Not only does virtualization save on hardware outlays, it can reduce real estate expenses too, especially for companies already doing business at multiple locations.

Traditional disaster recovery schemes often call for redundant hardware to be located offsite at dedicated data recovery centers, O’Rourke said. "Now companies can make it part of their general IT operations," he said. "A business with locations in multiple cities around the country or the world can use those other sites as backup sites."

What's more, he added, their DR system can be created with standard off-the-shelf hardware and storage. "It makes it much more affordable," he said.

IBM's Robinson said virtualization can improve recovery times. "Activating a canned virtual image is much quicker and easier than bringing up a new physical machine," he noted.

Robinson estimated that firing up a new server can take from 20 minutes to several hours, depending on complexity. "Whereas bringing online a virtual image is pretty much instantaneous," he said. "It's like a virtual on-off switch."

Backing Up Virtual Machines

Virtualization has removed much of the toil involved with restoring operations from a disaster recovery system, according to Eric Schou, a senior product marketing manager at Symantec (NASDAQ: SYMC. "DR has been made pretty easy and very straightforward in the virtual world," he declared.

By creating backup files that contain both the operating system and data files for applications, virtualization removes much of the fuss associated with restoring backups, Schou said.

However, there have been some snags associated with backing up virtual machines, he noted. For example, there are two ways to backup a virtual machine. One backs up an entire image of the machine; the other, individual files. To take advantage of the benefits of each method, separate backups using each methodology must be done. That doubles the storage requirement for the backup.

Another complication is the inability to make incremental backups of virtual machines. That, too, boosts storage requirements.

Schou claims Symantec is the only vendor that addresses those problems. Its software can perform incremental backups, so only changes to the image of a virtual machine are stored when a backup is made. It will also perform a single backup that can be used to restore an entire virtual machine or individual files from it.

As beneficial as virtualization has been in improving server efficiency, that benefit has been a double-edged sword, said Schou. That's because before virtualization, only eight to 12 percent of a server's processing power was being used. "What's happened with virtualization is we've seen companies take that same server that was running eight to 12 percent and now run it at 80 percent or more," he said.

"From a backup perspective, that makes things very challenging," he continued. "You've got to ask yourself, where's my backup window? It doesn't exist any more."

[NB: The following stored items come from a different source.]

Relaxed point defects in Ti2V3C4 (C2/m)

Each is one defect in a periodic cell, named by the atoms that it adds and removes. Nearby atoms may have rearranged, and its site needn't be the most stable one. Unless it was free, the lattice is the bulk crystal's, which may come from another functional.

One interstitial Al atom (AlC32Ti16V24), relaxed in r2SCAN with the lattice free:
73
Lattice="3.5055 5.9828 -6.3854 -7.0091 0.0375 12.8067 9.8217 0.0015 0.0003" pbc="T T T"
C 7.026 5.964 -5.777
C 9.315 4.542 -4.502
Ti 3.161 4.458 -3.878
Ti 8.021 5.97 -3.894
C 11.54 3.02 -3.207
Ti 5.248 2.955 -2.521
Ti 10.156 4.45 -2.508
Ti 5.234 5.964 -2.516
C 8.843 2.976 -1.916
C 3.967 4.482 -1.917
V 2.627 3.01 -1.32
V 7.595 1.469 -1.198
V 7.583 4.436 -1.229
V 2.641 5.996 -1.177
C 6.223 2.949 -0.654
C 1.365 1.474 -0.609
C 1.321 4.496 -0.632
C 6.224 5.935 -0.64
V 4.843 1.491 -0.025
V 9.778 2.976 0.016
V 4.864 4.452 -0.032
V 9.806 5.951 -0.014
C 8.45 1.48 0.603
C 3.521 2.98 0.62
C 8.51 4.363 0.579
C 3.505 5.972 0.612
V 7.057 0.088 1.132
V 2.194 1.5 1.131
V 7.055 2.905 1.129
V 2.188 4.457 1.112
V 7.196 5.578 1.081
C 0.951 0.011 1.883
C 5.793 1.491 1.894
C 0.935 2.973 1.889
C 5.812 4.422 1.888
C 0.909 5.964 1.897
Ti -0.363 1.477 2.475
Ti 4.515 2.989 2.494
Ti -0.343 4.458 2.485
Ti 4.475 5.927 2.523
Ti 6.575 1.495 3.92
Ti 1.73 2.997 3.904
Ti 6.625 4.516 3.882
Ti 1.701 6.004 3.884
C 5.298 0.02 4.486
C 0.411 1.49 4.452
C 5.321 3.003 4.508
C 0.442 4.488 4.485
C 5.342 5.991 4.488
V -0.845 3.011 5.224
V 4.086 4.513 5.242
V -0.812 5.953 5.257
V 4.009 1.529 5.359
C -2.225 1.501 5.758
C 2.72 3.024 5.802
C -2.175 4.496 5.754
V 1.222 1.46 6.255
V 6.344 3.039 6.36
V 1.399 4.506 6.38
V 6.301 6.004 6.405
C 0.012 2.986 7.006
C 5.023 4.628 7.003
C 4.751 1.459 7.134
V -1.376 1.483 7.541
V -1.322 4.497 7.548
V 3.788 3.43 7.682
Al 2.732 1.503 8.092
C -2.585 2.999 8.291
Ti -3.964 1.555 8.904
Ti 0.943 3.074 8.905
Ti 3.196 1.573 10.459
C -3.067 1.5 10.884
C -0.779 0.038 12.147

Relaxed structures: Ba3Ti2SnO9

In Ba3Ti2SnO9 at 10 GPa, every Ti atom was replaced by Zr, Hf or Pb. Each began in the structure of Ba3Ti2SnO9, and the atoms and the lattice relaxed at 10 GPa within its symmetry.

Ba3Ti2SnO9 (Cmmm), at 10 GPa, relaxed in LDA (SIESTA):
{"group": "Cmmm", "cell": {"a": 5.561, "b": 16.683, "c": 3.947}, "sites": [["Ba", "2c", 0, 0.5, 0.5], ["Ba", "4j", 0, 0.1689, 0.5], ["O", "2d", 0, 0, 0.5], ["O", "4e", 0.25, 0.25, 0], ["O", "4j", 0, 0.3308, 0.5], ["O", "8p", 0.2414, 0.4133, 0], ["Sn", "2a", 0, 0, 0], ["Ti", "4i", 0, 0.3317, 0]]}

Ba3Zr2SnO9 (Cmmm), at 10 GPa, relaxed in r2SCAN (VASP):
{"group": "Cmmm", "cell": {"a": 5.8, "b": 17.397, "c": 4.119}, "sites": [["Ba", "2c", 0, 0.5, 0.5], ["Ba", "4j", 0, 0.1656, 0.5], ["O", "2d", 0, 0, 0.5], ["O", "4e", 0.25, 0.25, 0], ["O", "4j", 0, 0.3338, 0.5], ["O", "8p", 0.2473, 0.0824, 0], ["Sn", "2a", 0, 0, 0], ["Zr", "4i", 0, 0.3341, 0]]}

Ba3Zr2SnO9 (Cmmm), at 10 GPa, relaxed in PBE (VASP):
{"group": "Cmmm", "cell": {"a": 5.828, "b": 17.48, "c": 4.14}, "sites": [["Ba", "2c", 0, 0.5, 0.5], ["Ba", "4j", 0, 0.1657, 0.5], ["O", "2d", 0, 0, 0.5], ["O", "4e", 0.25, 0.25, 0], ["O", "4j", 0, 0.3335, 0.5], ["O", "8p", 0.2482, 0.0827, 0], ["Sn", "2a", 0, 0, 0], ["Zr", "4i", 0, 0.3339, 0]]}

Ba3Zr2SnO9 (Cmmm), at 10 GPa, relaxed in LDA (SIESTA):
{"group": "Cmmm", "cell": {"a": 5.746, "b": 17.234, "c": 4.082}, "sites": [["Ba", "2c", 0, 0.5, 0.5], ["Ba", "4j", 0, 0.1657, 0.5], ["O", "2d", 0, 0, 0.5], ["O", "4e", 0.25, 0.25, 0], ["O", "4j", 0, 0.3331, 0.5], ["O", "8p", 0.2487, 0.0829, 0], ["Sn", "2a", 0, 0, 0], ["Zr", "4i", 0, 0.3338, 0]]}

Ba3Hf2SnO9 (Cmmm), at 10 GPa, relaxed in r2SCAN (VASP):
{"group": "Cmmm", "cell": {"a": 5.766, "b": 17.297, "c": 4.091}, "sites": [["Ba", "2c", 0, 0.5, 0.5], ["Ba", "4j", 0, 0.166, 0.5], ["Hf", "4i", 0, 0.3336, 0], ["O", "2d", 0, 0, 0.5], ["O", "4e", 0.25, 0.25, 0], ["O", "4j", 0, 0.3333, 0.5], ["O", "8p", 0.2492, 0.0831, 0], ["Sn", "2a", 0, 0, 0]]}

Ba3Hf2SnO9 (Cmmm), at 10 GPa, relaxed in PBE (VASP):
{"group": "Cmmm", "cell": {"a": 5.801, "b": 17.4, "c": 4.118}, "sites": [["Ba", "2c", 0, 0.5, 0.5], ["Ba", "4j", 0, 0.166, 0.5], ["Hf", "4i", 0, 0.3335, 0], ["O", "2d", 0, 0, 0.5], ["O", "4e", 0.25, 0.25, 0], ["O", "4j", 0, 0.3331, 0.5], ["O", "8p", 0.2496, 0.0832, 0], ["Sn", "2a", 0, 0, 0]]}

Ba3Hf2SnO9 (Cmmm), at 10 GPa, relaxed in LDA (SIESTA):
{"group": "Cmmm", "cell": {"a": 5.718, "b": 17.154, "c": 4.059}, "sites": [["Ba", "2c", 0, 0.5, 0.5], ["Ba", "4j", 0, 0.1659, 0.5], ["Hf", "4i", 0, 0.3333, 0], ["O", "2d", 0, 0, 0.5], ["O", "4e", 0.25, 0.25, 0], ["O", "4j", 0, 0.3328, 0.5], ["O", "8p", 0.2497, 0.4165, 0], ["Sn", "2a", 0, 0, 0]]}

Ba3Pb2SnO9 (Cmmm), at 10 GPa, relaxed in r2SCAN (VASP):
{"group": "Cmmm", "cell": {"a": 5.87, "b": 17.621, "c": 4.151}, "sites": [["Ba", "2c", 0, 0.5, 0.5], ["Ba", "4j", 0, 0.1653, 0.5], ["O", "2d", 0, 0, 0.5], ["O", "4e", 0.25, 0.25, 0], ["O", "4j", 0, 0.3364, 0.5], ["O", "8p", 0.2428, 0.0808, 0], ["Pb", "4i", 0, 0.3353, 0], ["Sn", "2a", 0, 0, 0]]}

Ba3Pb2SnO9 (Cmmm), at 10 GPa, relaxed in PBE (VASP):
{"group": "Cmmm", "cell": {"a": 5.918, "b": 17.766, "c": 4.185}, "sites": [["Ba", "2c", 0, 0.5, 0.5], ["Ba", "4j", 0, 0.1649, 0.5], ["O", "2d", 0, 0, 0.5], ["O", "4e", 0.25, 0.25, 0], ["O", "4j", 0, 0.3373, 0.5], ["O", "8p", 0.2426, 0.0809, 0], ["Pb", "4i", 0, 0.3352, 0], ["Sn", "2a", 0, 0, 0]]}

Ba3Pb2SnO9 (Cmmm), at 10 GPa, relaxed in LDA (SIESTA):
{"group": "Cmmm", "cell": {"a": 5.841, "b": 17.538, "c": 4.132}, "sites": [["Ba", "2c", 0, 0.5, 0.5], ["Ba", "4j", 0, 0.1651, 0.5], ["O", "2d", 0, 0, 0.5], ["O", "4e", 0.25, 0.25, 0], ["O", "4j", 0, 0.3371, 0.5], ["O", "8p", 0.2425, 0.0809, 0], ["Pb", "4i", 0, 0.3353, 0], ["Sn", "2a", 0, 0, 0]]}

To solve that problem, Saul said, companies can perform backups "off-host." That entails adding a media server to the mix. "The media server doesn't have to be dedicated to the virtual infrastructure," he said. "Many folks have this box already. Depending on how large or small your virtual environment is, you can share that box."

"This idea of doing the backup off-host is really where customers see the future of having successful overall protection of their environment," he added.